The union’s largest agencies, the Departments of Defense and Veterans Affairs, had received proposed increases, not decreases, but the increases looked like they might come in the form of equipment and not people, Cox thought, so they still worried him.

“Mr. Bill?” he said now, turning toward one of his staff members. “I want another 10,000 members.”

“I’ll get them for you,” the man said. “In Pittsburgh last week, we had the phones going, we had the popcorn machines popping, and we made over 200 calls.”

A few weeks later, Cox went to New York to mobilize more.

He had reserved a room at the federal building downtown for a Lunch-and-Learn, a recruitment event where workers listened to a presentation and then got a coupon for food.

“So you’re the voice I keep hearing,” one employee told Cox, laughing about the recorded calls she received with Cox’s voice on them.

He guffawed. “You know, once I was walking through airport security and one of the agents said to me, ‘You’re the man who calls me all the time.’ ”

The Transportation Security Administration? An AFGE agency.

A group of about 30 people sits around the table and after Cox explained what he saw as the benefits of joining — collective bargaining, negotiating retirement and health benefits — he made a plea:

“Brothers and sisters, who would like to pick up that ink pen, turn that page over, and become the newest member of the AFGE?!”

A man in a collared shirt and khaki pants raised his hand. He would. He would be the newest member.

Cox erupted into applause, and the rest of the room followed. “Y’all go downstairs now,” he said. “Y’all go downstairs and send me up some more EPA folk.”

Another Friday, another morning. Earlier in the week, Congress had approved a bill to fund the government through the end of 2017. It had not yet incorporated many of the proposed cuts that the White House had wanted for 2018, but Cox felt like he was merely treading water before the next big wave hit.

“We scraped by this time,” Cox told the staff at the morning meeting. “But come this fall, it’s going to be a bloodbath.”

He got on the phone to do an interview with an NPR affiliate that wanted to hear about what could happen next. “What are you getting ready for?” the interviewer asked him.
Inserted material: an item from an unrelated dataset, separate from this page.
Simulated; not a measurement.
{"formula": "Cu2InAlSe3S", "space_group": "P1", "property": "band gap", "method": {"name": "HSE06, without phonons or spin–orbit coupling, but for the values that name the coupling", "program": "dft", "known_error": "In our tests on 80 compounds of Cu or Ag, HSE06 missed the measured gap by 0.35 eV on average, and was usually too narrow."}, "values": {"band_gap_eV": 1.59, "gap_type": "direct", "valence_top_at": "Γ", "conduction_bottom_at": "Γ", "least_direct_gap_eV": 1.59, "band_gap_with_spin_orbit_eV": 1.58}, "structure": {"cell": {"a": 5.62, "b": 5.626, "c": 6.855, "alpha": 113.94, "beta": 113.94, "gamma": 90.16}, "sites": [["Cu", "1a", 0, 0, 0], ["Cu", "1a", 0.2374, 0.7029, 0.472], ["In", "1a", 0.7251, 0.2295, 0.4848], ["Al", "1a", 0.4758, 0.473, 0.9921], ["Se", "1a", 0.1289, 0.624, 0.7517], ["Se", "1a", 0.5946, 0.0918, 0.7514], ["Se", "1a", 0.8626, 0.8275, 0.2236], ["S", "1a", 0.3441, 0.3604, 0.2231]], "relaxed_in": "r²SCAN", "starting_structure": "a calculated one from the Open Quantum Materials Database"}, "ground_state": {"method": "r²SCAN", "program": "dft", "energy_above_hull_meV_per_atom": 24, "band_gap_eV": 0.8, "magnetic_order": "none"}, "notes_on_the_results": {"notes": ["The gap with spin–orbit coupling is HSE06's, less the 0.01 eV that the coupling takes from the gap in r²SCAN on this structure."]}, "run_times": {"this_property": ["HSE06 single point (8 atoms, 100 k-points): 23 s on 16 vCPUs (AMD EPYC).", "r²SCAN+SOC single point with band energies (8 atoms, 100 k-points, with a search for the band edges over many further k-points): 41 s on 16 vCPUs (AMD EPYC).", "Together these used 17 vCPU-minutes.", "Of these, the runs added for a study of the band edges with spin–orbit coupling (methods run: r²SCAN+SOC) used 11 vCPU-minutes.", "A calculation may also rest on runs that weren't added for it."]}}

“We’re bracing,” he said. And he wanted to make it clear, he said, that cuts would not only mean fewer government employees but also fewer government services. “Longer lines in the airport,” he said. “Worse air for children with asthma.”

“That was good,” his chief of staff told him when the call was over. Especially the part, he said, where Cox had emphasized that it wasn’t just about jobs that would be cut, but service to the American people.

“All right, what do I have next?” Cox said, looking through the rest of his schedule. Nine more events. Interviews, and phone calls, and an EPA appreciation event.The mood was buoyant now, but the general tone of the past several weeks had been one of anxiety and trepidation.

On a mass phone call earlier in the week — a monthly Q&A that was open to any federal employee around the country who wanted to join in — the AFGE staff could hear the worry in the callers’ voices.

In a typical month, they might expect 5,000 callers to dial in, and Cox would stay on the line and answer any unique questions.

But at this one, Cox’s staff had sat in their conference room in Washington and watched on a screen as the numbers ticked up and up from around the country: 1,209 callers on the line, then 2,930, then 5,214, and then suddenly more than 7,000 federal workers were all lining up in a queue to share what terrified them. “Do you think there will be a shutdown?” asked someone from Georgia. “If there is, would it be like last time where most of us ended up working anyway?” asked someone from New York.

Cox talked and talked until his voice was hoarse, until one of his staffers said, “Last question,” even though there were still more in the queue.